Published online by Cambridge University Press: 18 June 2021
WITHDRAWAL FROM LEIPZIG AND ARRIVAL IN PARIS
By the spring of 1888 Delius was impatient to move on; moreover, the coterie of Norwegians was about to fragment. ‘Our wonderful time in Leipzig has now melted away into the past’, he later wrote to Grieg from Bradford; ‘I have never lived through such a congenial time. It has been a cornerstone in my life’. Halvorsen was the first to depart and Delius followed a fortnight later and had no intention of returning. The Griegs left in April, leaving only Sinding to languish in solitude. Delius's withdrawal from Leipzig, as Philip Jones has argued, was entirely voluntary (which somewhat contradicts the assertion that his father had only granted him a limited period of eighteen months of study). His letter to Gertrude Rueckert of December 1886 makes it clear that he expected to be in Leipzig for three years like other fellow students, but given that he attended few of the classes for which he was registered (with the exception of those with Reinecke, Jadassohn and Sitt), it is not surprising that he saw little point in continuing. The wonder is that Leipzig granted him a diploma at all. Delius's later disparagement of Leipzig, the ‘Double Fugue Institution’ as Sinding sarcastically described it, is well known. At a time when he made these comments, autodidacticism was deeply fashionable; likewise, popular ‘anti-intellectualism’ in composition and criticism deemed the word ‘academic’ (especially in the hands of Bernard Shaw) a pejorative term.
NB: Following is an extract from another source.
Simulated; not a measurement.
{"material": "amorphous As₂₈Ge₈Te₄₀Se₂₄", "nominal_atomic_percent": {"As": 28.0, "Ge": 8.0, "Se": 24.0, "Te": 40.0}, "how_its_cells_were_made": "A learned potential (a NEP) cooled 6 melts of about 100 atoms (starting temperature 1200 K) at 0.7 K/ps, under 0.3 GPa, and another, PET-MAD, annealed them. VASP, in r²SCAN+rVV10 without spin, then relaxed each glass's atoms and volume at 0 K. The melts were cooled under a load, which was chosen to bring six trial glasses near their measured densities. So fast a quench leaves more disorder than a real glass has, and the composition may really crystallise or unmix.", "cell": "Number 5 of 6. One cell's values scatter about the glass's.", "atoms_in_the_cell": {"As": 28, "Ge": 8, "Se": 24, "Te": 40}, "structure": {"method": "A learned potential's quench, last relaxed in r²SCAN+rVV10 by our DFT code.", "cubic_cell_side_angstrom": 14.76, "positions_angstrom": {"As": [[6.84, 14.56, 0.21], [3.78, 11.64, 11.79], [13.31, 6.46, 7.38], [7.17, 13.35, 11.15], [13.1, 7.74, 5.25], [4.75, 12.98, 3.84], [4.72, 6.04, 6.19], [11.45, 14.51, 14.28], [13.33, 9.95, 9.53], [4.67, 9.27, 4.29], [7.31, 8.19, 12.22], [3.88, 6.17, 2.53], [10.35, 14.15, 1.76], [2.66, 0.13, 10.75], [4.76, 3.63, 5.53], [1.41, 6.0, 14.19], [1.92, 9.49, 13.83], [7.76, 9.32, 6.17], [1.75, 1.56, 6.91], [10.16, 2.83, 1.84], [13.45, 0.98, 0.34], [0.32, 3.06, 12.38], [11.26, 4.14, 12.17], [9.02, 4.54, 11.12], [10.81, 6.34, 2.87], [2.36, 11.8, 1.81], [2.15, 6.75, 4.32], [10.79, 8.42, 5.86]], "Ge": [[13.95, 6.78, 11.95], [14.64, 8.44, 8.0], [4.61, 14.7, 9.15], [13.27, 12.1, 1.18], [5.73, 1.86, 11.93], [13.39, 14.67, 7.77], [10.32, 13.45, 9.05], [10.89, 2.27, 9.03]], "Se": [[0.99, 14.31, 8.08], [5.99, 1.83, 9.59], [4.1, 13.75, 1.7], [10.13, 6.18, 5.19], [12.57, 5.42, 10.57], [3.45, 9.3, 11.91], [4.13, 0.27, 12.68], [1.48, 6.23, 11.66], [2.77, 11.71, 4.29], [11.6, 1.95, 11.29], [8.99, 4.95, 2.05], [5.37, 9.64, 6.55], [1.55, 3.58, 14.38], [13.77, 6.37, 14.28], [9.3, 0.66, 8.24], [14.4, 9.66, 5.96], [14.56, 14.07, 1.65], [11.34, 12.16, 2.59], [12.49, 13.92, 9.84], [12.36, 12.41, 13.75], [8.49, 12.92, 0.78], [13.42, 9.09, 11.82], [2.25, 8.41, 8.42], [9.73, 4.3, 8.79]], "Te": [[1.86, 12.13, 13.6], [0.8, 0.63, 4.66], [7.06, 4.64, 14.19], [4.32, 3.66, 2.88], [8.42, 11.66, 5.03], [3.43, 5.19, 8.37], [0.03, 0.53, 12.9], [12.99, 4.03, 3.62], [8.04, 1.33, 13.08], [10.67, 11.67, 7.11], [8.67, 9.99, 13.67], [6.37, 10.89, 3.03], [7.08, 6.17, 7.34], [0.39, 6.21, 2.52], [0.75, 2.88, 3.06], [6.41, 7.24, 14.56], [0.55, 11.65, 9.93], [10.95, 2.2, 4.25], [8.49, 9.87, 8.59], [7.37, 3.36, 5.82], [7.48, 0.81, 4.5], [1.53, 4.85, 6.02], [7.55, 1.84, 1.97], [9.93, 8.77, 2.55], [2.16, 2.7, 10.45], [3.79, 9.68, 0.97], [12.44, 13.47, 5.71], [14.68, 10.05, 1.73], [9.58, 7.03, 11.75], [4.8, 4.22, 12.57], [4.1, 0.41, 6.63], [11.06, 7.7, 8.36], [6.1, 11.92, 13.16], [2.26, 10.9, 7.92], [11.0, 8.9, 0.02], [6.12, 7.07, 3.65], [9.51, 12.16, 11.16], [5.99, 5.51, 9.88], [5.92, 12.39, 9.03], [13.0, 2.48, 7.52]]}}, "density": {"method": "The volume that VASP's r²SCAN+rVV10 gave after the learned potential's quench.", "known_error": "It was about 4% under the measured density in 32 chalcogenide glasses and films.", "g_per_cm3": 5.0}, "thermal_conductivity": {"method": "Calculated by the harmonic theory of Allen and Feldman, in r²SCAN+rVV10 without spin, by our plane-wave PAW DFT code. That relaxed the cell's atoms again at its volume, to 0.003 eV/Å, and found its force constants by perturbation theory, at 300 eV and Γ. They were interpolated to 4×4×4 wavevectors. The long-ranged forces of the Born charges are left out in this cell, where the filled and empty levels at that k-point, which may be a defect's, lie within 0.5 eV, and the levels there are smeared by 0.05 eV. A mode's diffusivity sums its couplings to the others by the heat flux, and we gave that sum's delta function a Gaussian's standard deviation of 0.33 meV, which is four spacings of the lower half of the modes. The modes have Bose–Einstein statistics, and the structure is frozen at every temperature. Anharmonicity, the long free paths of sound waves, any electrons' heat and a film's interfaces are left out.", "known_error": "It usually reads low, and it failed its check on changes. For about 35 chalcogenide glasses and films at room temperature, it gave a median of about 0.75 of the measured value, and 0.6 to 1.15 for eight in ten. Most bulk selenides read about 0.7, as did Ge₂Sb₂Te₅, the best-measured film, while one laboratory's films and two Te-rich glasses mostly read high. It followed the changes among bulk Ge–Ga–Se glasses, but among like tellurides it did worse than assuming none. Other temperatures are unchecked, and many such glasses soften or crystallise below 600 K.", "at_300_k_w_per_m_k": 0.117, "along_x_y_and_z_at_300_k_w_per_m_k": [0.114, 0.124, 0.113], "by_temperature_w_per_m_k": {"100 K": 0.11, "150 K": 0.114, "200 K": 0.116, "250 K": 0.116, "300 K": 0.117, "400 K": 0.117, "500 K": 0.118, "600 K": 0.118}}, "run_times": ["r²SCAN+rVV10 relaxation, perturbation theory and Allen–Feldman sums in our DFT code (100 atoms): 1,226 s on 16 vCPUs (AMD EPYC)."]}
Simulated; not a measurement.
{"material": "amorphous Er₀.₅Mg₀.₅O₀.₉₁N₀.₂₃ on monolayer WSe₂", "family": "amorphous insulators on monolayer channels", "design": {"channel": "WSe2", "host": "Er", "guest": "Mg", "share": 0.5, "nitrogen": 0.2}, "what": "one periodic stack of amorphous Er₀.₅Mg₀.₅O₀.₉₁N₀.₂₃ and monolayer WSe₂, with two interfaces", "formula": "Er31Mg31W12H8N15O59Se24", "method": "A stack is periodic, with one perfect trigonal prismatic sheet of 12 formula units between the two faces of a film of the insulator. The film was melted and quenched alone by the learned potential PET-MAD, with every mass set to 25 u, and four hydrogens on each face, which extra anions balance (two H₂O in an oxide). Restraints kept it within 21 Å, the anions apart, and each hydrogen on an anion near its face. That potential, with D3's dispersion, laid the sheet on the film and set the stack's height. Then r²SCAN+rVV10 relaxed its atoms for up to about eight steps at Γ, and r²SCAN at one other k-point lined up the sheet and the film's middle by the potentials at their atoms. The insulator's edges are medians over 6 cells of the glass alone, which PET-MAD quenched and r²SCAN relaxed. They are from PBE0 with 1/ε∞ of exact exchange, in one snapshot of PET-MAD's zero-point and 300 K vibrations. The sheet is cut from the 2H crystal, as r²SCAN+rVV10 relaxes that. Its edges are the free sheet's in HSE06, each moved as spin–orbit coupling moves r²SCAN's. The code is our DFT code, but for the crystal, the spin–orbit shifts and the glass's ε∞, which are VASP's.", "check_against_measurements": {"summary": "This method failed its check, against 20 barriers for holes by photoemission on MoS₂ and WS₂ of one or more layers. A change of insulator was 1.31 eV off (root mean square), where 0.5 was allowed and predicting no change gives 1.28. The values were 1.0 eV off, and the worst, one each of TiO₂ and ZnO, 2.5 eV. Three changes of channel on silica were 0.95 eV off, against 0.57. Six conduction edges by internal photoemission were from 0.4 eV too low to 1.4 eV too high. These figures are from before hydrogen was tethered to the anions in the melt. The channel's gap, which the barrier for electrons subtracts, is unchecked, as are the density, the permittivity and the bonds.", "properties": {}}, "known_limit": "Where our DFT code holds a lanthanide's 4f shell in the core, it uses pslibrary's PAW files with an added f projector. That projector was set by agreement with VASP, so a repeat in VASP isn't wholly independent.", "caveats": ["The barriers rest on the dipoles of the film's faces,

Yet, Delius's experiences there, whether in the classroom, at the opera or in the concert hall, inculcated a sense of professionalism in his work and, more significantly, his later methods, with an incisive degree of self-criticism. However, possessed with youthful arrogance and (more importantly) belief in his own abilities, like many of his peers, he undoubtedly felt that he could make more progress on his own without Jadassohn's watchful eye. In January 1889, in a letter to Delius, Sinding ruefully commented: ‘it is queer how Jadassohn impresses the stamp of his own personality on his pupils, if they cannot emancipate themselves from it’. Emancipating himself clearly was Delius's desire. As he declared to the much younger Heseltine: ‘Harmony is only a means of expression which is gradually developing. I don't believe in learning harmony and counterpoint’.